A cemetery full of history
Tucked away from the hustle and bustle of US 29 and Wolf Ranch, Citizens Memorial Garden is a small, peaceful cemetery. It was predominantly an African-American cemetery in the early 1900s, and some of the earliest graves are believed to belong to former slaves.
“This cemetery was important to the city in the early 1900s,” says Kimberly Garrett, Georgetown Parks and Recreation director. “We do not have a lot of information [about it] because it was not documented.” Because of the lack of documentation, many of those interred in Citizens Memorial Garden have names and stories we may never know.
Headstones sparsely dot the 6.8 acres. The perimeters of a few family plots are framed with fences or rocks, but many descendants of those buried in the Citizens Memorial Garden do not know the location of their loved ones’ graves. The cemetery has 306 marked graves, but this past year, the City of Georgetown hired surveyors from Horizon Environmental Services in Austin. The surveyors discovered an additional 511 unmarked graves.
A $7,000 grant from the Texas Historical Commission, matched with funds from the City of Georgetown, paid for the survey and for an interpretive sign erected at the cemetery. The sign provides historical information about Citizens Memorial Garden and a map of the cemetery, denoting numbered plots and the names of those buried in identified graves. The unmarked graves are also listed.
“Cemeteries have a lot of history in general, and anytime you can preserve a part of history, you should,” Kimberly says. “The least we could do is to identify the people buried there in hopes that family members might one day be able to find their ancestors.”
Hunting Down Historic Cemeteries
Williamson County is dotted with dozens of historic cemeteries—plots associated with long-vanished communities, abandoned family burial grounds, the lone graves of people whose names time has erased.

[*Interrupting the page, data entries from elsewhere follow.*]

{"formula": "aqueous cleavage of the Si-O bond of Si(OH)3-OH by OH⁻", "case": "3 extra explicit H2O, [etchant] = 1 M, associative pathway", "xc": "DLPNO-CCSD(T)/CBS//B3LYP-D4 plus ωB97M-V/SMD solvation", "remark": "this method missed its lab check", "Gibbs energy of the reactant complex relative to the separated reactants (25 °C) [kJ/mol]": -8.2, "Gibbs energy of the first transition state relative to the separated reactants (Si-O forms, 25 °C) [kJ/mol]": 43.3, "Gibbs energy of the intermediate relative to the separated reactants (adduct, 25 °C) [kJ/mol]": 12.1, "Gibbs energy of the second transition state relative to the separated reactants (Si-O breaks, 25 °C) [kJ/mol]": 41.1, "Gibbs energy of the product complex relative to the separated reactants (25 °C) [kJ/mol]": -12.0}
{"formula": "one zinc atom incorporated on the aluminum sublattice of NiAl at 2.1 Å below the Al/Ni-terminated (110) face", "xc": "r2SCAN+rVV10 on rescaled rev-vdW-DF2 geometries", "remark": "the same calculation in rev-vdW-DF2 missed its lab check on pure metals", "substitution energy (Zn taken from solid Zn, Al returned to solid Al) [eV]": 0.93, "segregation energy (from the like site 4.2 Å deep, negative if this site is favored) [eV]": 0.11}
{"formula": "free-standing pristine monolayer 1T-PtSe2", "xc": "r2SCAN+rVV10", "highest filled level relative to the vacuum [eV]": -5.87, "lowest empty level relative to the vacuum [eV]": -4.30}
{"formula": "gaseous Ni(EtCp)", "case": "name: (ethylcyclopentadienyl)nickel", "xc": "ωB97M-V//ωB97X-D3(BJ)", "vertical ionization energy [eV]": 6.65}
{"formula": "a-In–Ga–Zn–O with cation ratio In:Ga:Zn = 4:1:1", "case": "In atom (bonded to 5 O; 3.70 Å from the defect) at interstitial H (charge -1; as a hydroxyl; nearest metals Ga at 2.5 Å, Zn at 2.7 Å, In at 2.7 Å, Zn at 3.1 Å and In at 3.2 Å)", "xc": "HSE06 on r2SCAN geometries", "remark": "such values missed their lab check, which had only other elements; a learned potential made the glass; it may ionize in a larger cell; metals trap two of the electrons, and in HSE06 such forms are almost never as stable as charge +1", "quadrupole coupling C_Q of ¹¹⁵In [MHz]": 88}
{"formula": "Al(CH3)F2* → Al(CH3)F* + F* on W(110)", "xc": "r2SCAN+rVV10//rev-vdW-DF2", "remark": "the same calculation in rev-vdW-DF2 missed its lab check", "activation barrier from the adsorbed reactant [eV]": 0.70, "energy of the transition state relative to the gas-phase reactant [eV]": -1.55}
{"formula": "alpha-Ga2O3", "sg": "R-3c", "case": "Mn on Ga's site, with the pure elements as reservoirs", "xc": "HSE06 hybrid DFT", "remark": "a hybrid suits this metal reservoir poorly; not checked against measurements", "formation energy with Fermi level in mid gap [eV]": -0.16, "most stable charge with Fermi level in mid gap [e]": 1, "formation energy with Fermi level at valence band top (charge +1) [eV]": -2.48, "formation energy with Fermi level at valence band top (charge 0) [eV]": -0.03, "formation energy with Fermi level at valence band top (charge -1) [eV]": 3.34}
{"formula": "the aqueous cleavage of the Si-O bond of SiF3-OSiH3 (a cluster model of SiO2) by NH3", "case": "3 further explicit waters, etchant at 1 mol/L, associative path", "xc": "PBE0-D3(BJ)/SMD//B3LYP-D4", "remark": "this method missed its lab check; no saddle was found, so a constrained structure stands in for it", "Gibbs energy of the first transition state relative to the separated reactants (Si-O forms, 25 °C) [kJ/mol]": 36.1}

You can find a map of such sites and an ongoing database listing names, location descriptions, and GPS coordinates at the Williamson County Historical Commission website. The Williamson County Digital History Project at the site includes an index of names, statistics, a timeline, and links to some photographs of gravestones. The site also contains several interesting articles about finding and restoring cemeteries and about tombstone history.